Dive Brief:
- A federal appeals court granted a motion for administrative stay of the Securities and Exchange Commission’s recently finalized climate risk disclosure rule on Friday. The ruling was in response to a petition filed by Colorado-based Liberty Energy, the U.S. Chamber of Commerce and the states of Mississippi, Louisiana and Texas.
- The motion to stay was filed March 8 in the U.S. Fifth Circuit of Appeals, arguing the rule violates the “major questions” doctrine, violates the First Amendment and “is arbitrary and capricious” and “not supported by substantial evidence.” While the SEC argued in its March 13 response that a stay was premature and the petitioners hadn’t shown a stay is warranted, the court’s three-judge panel paused the rule’s implementation March 15.
- Liberty Energy’s case — which was combined with a petition in the same court from the Texas Alliance of Energy Producers and Domestic Energy Producers Alliance — is one of at least four challenges to the rule throughout the country, but the first to receive court action.
Dive Insight:
Liberty Energy, an onshore oil and natural gas services provider, co-filed its suit with Nomad Proppant Services, a company that produces sand for hydraulic fracturing. Louisiana, Texas and Florida joined the suit next, before the pair of Big Oil trade groups added their names to Liberty Energy’s suit. The Chamber of Commerce added its name, along with the Texas Association of Business and the Longview Chamber of Commerce, a day before the motion was granted.
The order was decided by Fifth Circuit Judges Edith Jones, Patrick Higginbotham and Cory Wilson. The judges have not weighed in on the arguments in either side’s filings in either its motion compelling the SEC to respond to the filing or its motion granting the administrative stay.
However, a challenge must meet four legal thresholds for granting a stay pending review, as a petitioner must show: They are likely to succeed on the merits; the applicant will face irreparable injury without a stay; if the issuance of the stay will “substantially injure” other interested parties; and “where the public interest lies.”
Liberty Energy and its co-filers argued the SEC — which excluded requirements for scope 3 disclosures and slimmed parameters for scope 1 and scope 2 emissions reporting in its final rule — has “no clear authority” to provide climate disclosures.
“The rule is unique in the history of the SEC,” Liberty Energy said. “Never before has it claimed the power to demand such broad ‘climate’-related disclosures, which will occupy a significant portion of public companies’ SEC filings and subject them to increased enforcement and litigation.”
The SEC said in its response that emergency relief would not be appropriate, because Liberty Energy’s “asserted harms are not immediate.” The agency said the rule has not yet been published in the Federal Register, which would officially start a 60-day countdown to the rule’s implementation, and have extended compliance dates, as the first disclosures would not be required until fiscal year 2026.

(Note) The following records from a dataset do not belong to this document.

Simulation summary

A neutral O self-interstitial in Pb$_2$TiSnO$_6$ (space group I4mm, no. 107) (30-atom host supercell) was studied in GGA-PBE, where its total spin magnetic moment of the cell equals 2 Bohr magnetons and its largest on-site spin moment equals 1.242 Bohr magnetons.

Within r2SCAN+D3(BJ), a neutral F interstitial in cubic SrF2 (space group Fm-3m) (24-atom cell, F-rich) (remark: doubtful: it includes the strain energy of another functional's geometry) is found to have an E$_{form}$ of 0.71 eV.

Within GGA-PBE, the (100) surface of ZrGeSb (space group P4/nmm) (5.7 Å film) is found to have a workfunction of 4.08 eV.

Within GGA-PBE, the AuCu3-type ScIn$_3$ (111) surface (space group Pm$\bar{3}$m, no. 221) (d$_{slab}$ = 7.7 Å) (remark: doubtful: it includes the strain energy of another functional's geometry) is found to have an E$_{surf}$ of 0.56 J m⁻².

An ultrathin sheet of GeS was studied in HSE, where its calculated largest eigenvalue gap in the neighborhood of the Fermi level equals 2.431 eV and its calculated HOMO-LUMO energy gap ΔE$_{HL}$ equals 2.431 eV.

An ultrathin sheet of WSeTe (space group P$\bar{3}$m1, no. 164) (1 layer thick) was studied in r2SCAN+D3(BJ), where its energy of cleavage equals 0.46 J m⁻².

Within GGA-PBEsol, the (11-20) surface of NiCuAl (space group P3m1) (6.7 Å film) is found to have a mean distance to the closest neighbouring atom of 2.392 Å, a slab thickness d between the centres of the outermost atoms of 5.710 Å and a minimum distance between any two atoms of 2.323 Å.

Within GGA-PBE, the Pb$_6$S$_3$Se$_2$Te (100) surface (space group C2/m, no. 12) (d$_{slab}$ = 6.4 Å) (remark: doubtful) is found to have a workfunction of 4.17 eV.

BaCaSn$_2$O$_6$ (space group P4/mmm, no. 123) was studied in rigid-ion Morse (force field), where its V/N equals 13.5 Å3/atom.

A C substitutional on N (next to 2 Al and 2 Ga) in ordered Ga$_{0.2}$Al$_{0.8}$N (space group Imm2, no. 44) (10% C-doped) was studied in GGA-PBEsol (remark: doubtful), where its calculated largest eigenvalue gap in the neighborhood of the Fermi level equals 2.038 eV.

the TaW (100) surface (space group C2/m, no. 12) (d$_{slab}$ = 16.0 Å) was studied in r²SCAN (remark: doubtful: it includes the strain energy of another functional's geometry), where its E$_{surf}$ equals 3.65 J m⁻².

the rock-salt TiC (110) surface (d$_{slab}$ = 12.3 Å) was studied in WC, where its workfunction equals 3.95 eV. When it is measured, the work function is 3.7 eV ((110) face).

Within revPBE+D3(BJ), a Cd substitutional on In in zinc-blende InP (1 in every 16 substituted) is found to have a calculated largest eigenvalue gap in the neighborhood of the Fermi level of 0.487 eV and a calculated HOMO-LUMO energy gap ΔE$_{HL}$ of 0.000 eV. In experiments on undoped InP (F-43m), the band gap is 1.41 eV (direct).

Li$_3$Ga$_2$ (space group R$\bar{3}$m, no. 166) was studied in SCAN, where its electronic density of states near the Fermi level (within about 0.4 eV) equals 0.176 states/eV per atom.

Within vdW-DF-cx, the CdHgZn$_2$S$_4$ (11$\bar{2}$0) surface (space group P3m1, no. 156) (d$_{slab}$ = 10.0 Å) is found to have a CBM depth below vacuum of 4.05 eV.

Within LAK, Cs$_3$RbWSeO$_6$ (space group P3, no. 143) (remark: doubtful: it includes the strain energy of another functional's geometry) is found to have an E$_{mix}$ (ref. Cs$_4$WSeO$_6$ and Rb$_4$WSeO$_6$, both P3) of 0.530 meV per atom.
Simulation summary

vdW-DF predicts that sodium vanadium oxide (Na3VO4) [P-43m] (remark: without LO-TO splitting) has a highest zone-center phonon of 775 cm-1.
r2SCAN meta-GGA predicts that MgCd4O5 [I4/m] (-2% biaxial strain in the (100) plane) (remark: without LO-TO splitting) has a highest zone-center phonon of 467 cm-1.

The SEC filed another response to Liberty Energy less than a half hour after the court granted the stay order. The March 15 filing from the agency reiterated its belief that the claims for immediate relief are improper because there is no urgency for the company to report. The SEC also noted that Liberty Energy is the only public company seeking relief in the case, and it already disclosed climate-related risks in its most recent annual report. The agency also said its most recent report makes no mention of Nomad, despite Liberty Energy claiming both companies suffer compliance costs from the rule in tracking its scope 1 and scope 2 emissions.
The SEC is also facing challenges to the rule from environmental group Sierra Club, 10 Republican-led states and the Ohio Bureau of Workers’ Compensation. The Sierra Club is the only of the four to seek to uphold the rule, while challenging its pared down emissions reporting requirements.
The Ohio Bureau of Workers’ Compensation was joined in its suit by Kentucky and Tennessee and their respective attorneys general. At a House Financial Services Committee field hearing in Lebanon, Tennessee on Monday, Whitney Hermandorfer, director of the strategic litigation unit in the state’s attorney general office, said the final rule was decorated with “materiality ribbons,” quoting SEC Commissioner Hester Peirce’s dissent. Hermandorfer said Tennessee and other states “mobilized swiftly to fight this rule.”
An SEC spokesperson previously told ESG Dive the agency believes its rulemaking process abided by the Administrative Procedure Act and was consistent with its authorities. The spokesperson said the agency “will vigorously defend the final climate risk disclosure rules in court.”